V. Unjust Enrichment and Imposition of a Constructive Trust

Del Vecchio argues that Bankers was unjustly enriched because it underpaid dividends on his policy and allowed the cash value of his policy to fall *452 below the projected value and therefore a constructive trust should be imposed on all monies wrongfully obtained. Fraud, either actual or constructive, is a prerequisite to the imposition of a constructive trust. Shafer v. Lambie, 667 N.E.2d 226, 229 (Ind.Ct.App.1996). As a result, constructive trusts are subject to the six-year statute of limitation for fraud. Estates of Kalwitz v. Kalwitz, 717 N.E.2d 904, 914 (Ind.Ct.App.1999); Shafer, 667 N.E.2d at 229; see also Ind.Code § 34-11-2-7(4). Because Del Vecchio did not bring this claim six years after receiving his 1985 annual statement, it is barred by the statute of limitation.[2]

Conclusion

The cause of action accrued in 1985 when Del Vecchio received his annual statement because Del Vecchio, through the exercise of ordinary diligence, could have discovered that Gennaco's alleged assurances were false.
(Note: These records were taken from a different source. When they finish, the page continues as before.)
DFT results

TiTa4W5 (P4/mmm) by PBEsol → lowest optical phonon at the zone centre (negative if imaginary) 39.53 cm⁻¹
NiVO4 (C2/m) by SevenNet-0 (machine-learned potential) → lowest optical phonon at the zone centre (negative if imaginary) 88.60 cm⁻¹
SrAg$_{2}$Te$_{2}$ (I4/mmm, tetragonal) by PET-OMAD-S (machine-learned potential) → lowest optical phonon at the zone centre (negative if imaginary) 67.29 cm⁻¹
LiBaGaP$_{2}$ (C2/m, monoclinic) by PET-OMat-S (machine-learned potential) → lowest optical phonon at the zone centre (negative if imaginary) 59.79 cm⁻¹
ReSeTe (P-1, triclinic) by MACE-MPA-0+D3(BJ) (machine-learned potential) → lowest optical phonon at the zone centre (negative if imaginary) 78.94 cm⁻¹
CaCo$_{4}$In$_{6}$ (I-42m, tetragonal) by PBEsol → lowest optical phonon at the zone centre (negative if imaginary) 46.51 cm⁻¹
ScBiTe$_{3}$ (R3m, rhombohedral) by rVV10 → lowest optical phonon at the zone centre (negative if imaginary) 37.93 cm⁻¹
Na$_{3}$CrO$_{4}$ (I-42m, tetragonal) by PBEsol → lowest optical phonon at the zone centre (negative if imaginary) 129.4 cm⁻¹
MgHgO$_{2}$ (C2/c, monoclinic) by MACE-MPA-0 (machine-learned potential) → lowest optical phonon at the zone centre (negative if imaginary) 45.77 cm⁻¹
AgAl$_{5}$ (P-3m1, trigonal) by PBEsol → lowest optical phonon at the zone centre (negative if imaginary) 63.17 cm⁻¹
Ta$_{3}$V$_{3}$Rh$_{2}$ (R32, rhombohedral) by MACE-MPA-0 (machine-learned potential) → lowest optical phonon at the zone centre (negative if imaginary) 96.27 cm⁻¹
YSc$_{2}$Al$_{6}$ (P6/mmm, hexagonal) by PET-OMat-S (machine-learned potential) → lowest optical phonon at the zone centre (negative if imaginary) 139.8 cm⁻¹
GaAlS$_{3}$ (Cmc2$_{1}$, orthorhombic) by rVV10 → lowest optical phonon at the zone centre (negative if imaginary) 63.24 cm⁻¹
MgSc$_{2}$Pt$_{2}$ (P4/mbm, tetragonal) by PBEsol → lowest optical phonon at the zone centre (negative if imaginary) 47.46 cm⁻¹
Mo$_{5}$Ir$_{4}$Ni (P4/mmm, tetragonal) by SevenNet-0 (machine-learned potential) → lowest optical phonon at the zone centre (negative if imaginary) 36.20 cm⁻¹
AgCu$_{2}$Al$_{4}$ (I4mm, tetragonal) by PET-MAD-S 1.6 (machine-learned potential) → lowest optical phonon at the zone centre (negative if imaginary) 39.54 cm⁻¹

Because the statutes of limitation for Counts I, IV, VI, and VII range from two to ten years and Del Vecchio did not file this lawsuit until 1998, we conclude that the counts are time-barred and therefore affirm the trial court's entry of summary judgment in favor of Bankers.

Judgment affirmed.

FRIEDLANDER and ROBB, JJ., concur.

NOTES

[1] Litigation is currently stayed with respect to Conseco and CIHC pending further action in bankruptcy court. Del Vecchio v. Conseco, Inc., Cause No. 49A02-0209-CV-709 (Ind.Ct. App. Jan. 24, 2003) (unpublished order). Therefore, we limit our discussion to Bankers.

[2] In light of our holding that Counts I, IV, VI, and VII are barred by the applicable statutes of limitation, we do not need to address whether the trial court erred in striking two documents from the summary judgment record because we are not reaching the merits of any of these counts.